(Work order) From the records below, copy every line that contains the word "Immm".

(Input data)
[Start of Attachment]

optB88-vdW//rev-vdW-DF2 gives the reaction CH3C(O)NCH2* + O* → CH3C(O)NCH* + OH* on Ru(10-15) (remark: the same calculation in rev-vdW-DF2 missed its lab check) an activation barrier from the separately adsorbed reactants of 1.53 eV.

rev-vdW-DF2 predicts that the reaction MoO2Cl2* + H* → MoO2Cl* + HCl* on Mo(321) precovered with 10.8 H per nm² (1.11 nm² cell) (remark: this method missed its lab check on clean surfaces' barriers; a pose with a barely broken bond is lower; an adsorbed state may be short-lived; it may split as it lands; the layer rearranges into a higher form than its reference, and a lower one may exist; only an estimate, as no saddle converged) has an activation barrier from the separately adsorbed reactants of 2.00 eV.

[End of Attachment]
[Start of Attachment]

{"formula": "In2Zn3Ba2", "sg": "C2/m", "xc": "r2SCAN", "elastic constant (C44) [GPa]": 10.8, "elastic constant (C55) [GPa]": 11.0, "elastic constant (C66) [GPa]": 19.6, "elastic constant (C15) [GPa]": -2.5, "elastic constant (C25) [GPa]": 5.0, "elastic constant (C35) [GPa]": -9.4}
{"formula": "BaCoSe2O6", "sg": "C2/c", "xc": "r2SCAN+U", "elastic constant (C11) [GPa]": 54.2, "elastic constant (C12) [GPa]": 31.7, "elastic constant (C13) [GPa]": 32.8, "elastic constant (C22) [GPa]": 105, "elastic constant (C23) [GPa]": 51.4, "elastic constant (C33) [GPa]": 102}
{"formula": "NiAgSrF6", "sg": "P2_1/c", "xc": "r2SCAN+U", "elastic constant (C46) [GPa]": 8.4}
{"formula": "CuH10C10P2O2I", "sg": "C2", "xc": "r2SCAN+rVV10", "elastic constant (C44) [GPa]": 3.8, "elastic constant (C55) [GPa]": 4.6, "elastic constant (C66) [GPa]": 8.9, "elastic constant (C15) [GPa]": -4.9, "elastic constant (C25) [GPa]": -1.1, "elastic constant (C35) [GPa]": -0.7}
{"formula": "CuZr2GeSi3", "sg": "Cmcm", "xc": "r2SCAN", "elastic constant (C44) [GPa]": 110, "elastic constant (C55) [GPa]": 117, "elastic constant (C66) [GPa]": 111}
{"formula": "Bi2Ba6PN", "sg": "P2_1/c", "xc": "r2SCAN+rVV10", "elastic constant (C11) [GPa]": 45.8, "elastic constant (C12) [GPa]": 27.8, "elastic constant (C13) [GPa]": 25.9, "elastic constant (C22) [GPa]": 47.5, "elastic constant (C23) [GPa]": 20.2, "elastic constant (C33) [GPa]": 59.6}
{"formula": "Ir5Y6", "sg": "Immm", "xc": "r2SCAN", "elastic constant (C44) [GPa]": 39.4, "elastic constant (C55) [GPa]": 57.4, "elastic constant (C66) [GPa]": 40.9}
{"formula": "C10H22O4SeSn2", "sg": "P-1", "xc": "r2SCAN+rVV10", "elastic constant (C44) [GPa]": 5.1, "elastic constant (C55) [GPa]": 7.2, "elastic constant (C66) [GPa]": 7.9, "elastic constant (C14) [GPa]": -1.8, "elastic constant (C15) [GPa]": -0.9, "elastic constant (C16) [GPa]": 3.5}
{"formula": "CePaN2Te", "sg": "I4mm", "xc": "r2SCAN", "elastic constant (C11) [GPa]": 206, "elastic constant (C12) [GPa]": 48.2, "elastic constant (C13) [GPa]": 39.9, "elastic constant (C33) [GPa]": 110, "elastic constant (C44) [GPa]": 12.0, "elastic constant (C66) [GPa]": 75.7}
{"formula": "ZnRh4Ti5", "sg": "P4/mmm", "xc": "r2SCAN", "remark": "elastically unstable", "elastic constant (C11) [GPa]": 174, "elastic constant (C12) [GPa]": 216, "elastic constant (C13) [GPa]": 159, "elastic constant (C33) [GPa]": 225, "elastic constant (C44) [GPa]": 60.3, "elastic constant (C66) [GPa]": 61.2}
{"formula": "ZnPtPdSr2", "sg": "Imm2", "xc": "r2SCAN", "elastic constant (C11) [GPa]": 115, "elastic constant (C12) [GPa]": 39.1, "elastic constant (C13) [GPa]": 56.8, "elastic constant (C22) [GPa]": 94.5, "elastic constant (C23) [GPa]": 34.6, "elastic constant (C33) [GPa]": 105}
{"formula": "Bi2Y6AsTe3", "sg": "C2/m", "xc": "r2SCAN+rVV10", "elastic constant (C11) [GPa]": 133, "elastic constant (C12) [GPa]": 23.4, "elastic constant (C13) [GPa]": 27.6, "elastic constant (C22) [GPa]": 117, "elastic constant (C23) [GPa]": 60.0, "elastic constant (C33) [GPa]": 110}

[End of Attachment]
[Start of Attachment]

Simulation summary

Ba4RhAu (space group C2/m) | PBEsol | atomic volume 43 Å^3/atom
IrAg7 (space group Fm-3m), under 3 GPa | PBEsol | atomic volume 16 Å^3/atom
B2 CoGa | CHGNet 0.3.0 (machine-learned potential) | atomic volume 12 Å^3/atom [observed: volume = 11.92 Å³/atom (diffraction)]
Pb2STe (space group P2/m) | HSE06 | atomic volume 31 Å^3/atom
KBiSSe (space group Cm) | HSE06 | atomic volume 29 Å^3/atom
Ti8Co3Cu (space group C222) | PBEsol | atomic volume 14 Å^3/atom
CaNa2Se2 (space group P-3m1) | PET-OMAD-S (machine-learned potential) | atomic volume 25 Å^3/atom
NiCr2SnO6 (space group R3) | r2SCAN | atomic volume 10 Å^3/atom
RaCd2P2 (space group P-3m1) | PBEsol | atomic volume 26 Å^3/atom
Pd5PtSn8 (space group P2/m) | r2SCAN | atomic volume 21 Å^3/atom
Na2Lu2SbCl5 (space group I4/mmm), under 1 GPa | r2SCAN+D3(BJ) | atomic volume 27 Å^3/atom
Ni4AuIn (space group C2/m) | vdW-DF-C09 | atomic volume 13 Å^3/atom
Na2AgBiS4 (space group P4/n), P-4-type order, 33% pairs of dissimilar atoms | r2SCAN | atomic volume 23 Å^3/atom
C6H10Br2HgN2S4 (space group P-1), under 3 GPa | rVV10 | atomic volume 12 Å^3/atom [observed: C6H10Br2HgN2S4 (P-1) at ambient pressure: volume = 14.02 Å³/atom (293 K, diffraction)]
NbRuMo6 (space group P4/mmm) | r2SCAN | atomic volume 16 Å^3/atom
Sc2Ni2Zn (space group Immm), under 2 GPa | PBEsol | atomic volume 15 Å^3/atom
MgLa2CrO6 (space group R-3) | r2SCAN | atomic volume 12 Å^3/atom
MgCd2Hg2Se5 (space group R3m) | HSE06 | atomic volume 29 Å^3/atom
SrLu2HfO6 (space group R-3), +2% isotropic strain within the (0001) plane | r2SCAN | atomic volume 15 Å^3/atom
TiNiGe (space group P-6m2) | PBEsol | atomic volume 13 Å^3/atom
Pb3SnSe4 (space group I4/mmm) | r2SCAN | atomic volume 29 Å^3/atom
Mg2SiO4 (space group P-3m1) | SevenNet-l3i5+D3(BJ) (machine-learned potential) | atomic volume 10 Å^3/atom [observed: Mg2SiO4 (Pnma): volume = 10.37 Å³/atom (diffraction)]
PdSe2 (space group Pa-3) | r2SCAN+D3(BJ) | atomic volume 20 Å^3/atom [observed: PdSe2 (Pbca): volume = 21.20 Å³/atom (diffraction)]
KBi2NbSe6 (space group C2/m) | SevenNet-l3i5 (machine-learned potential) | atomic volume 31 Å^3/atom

[End of Attachment]

(Written solution)
{"formula": "Ir5Y6", "sg": "Immm", "xc": "r2SCAN", "elastic constant (C44) [GPa]": 39.4, "elastic constant (C55) [GPa]": 57.4, "elastic constant (C66) [GPa]": 40.9}
Sc2Ni2Zn (space group Immm), under 2 GPa | PBEsol | atomic volume 15 Å^3/atom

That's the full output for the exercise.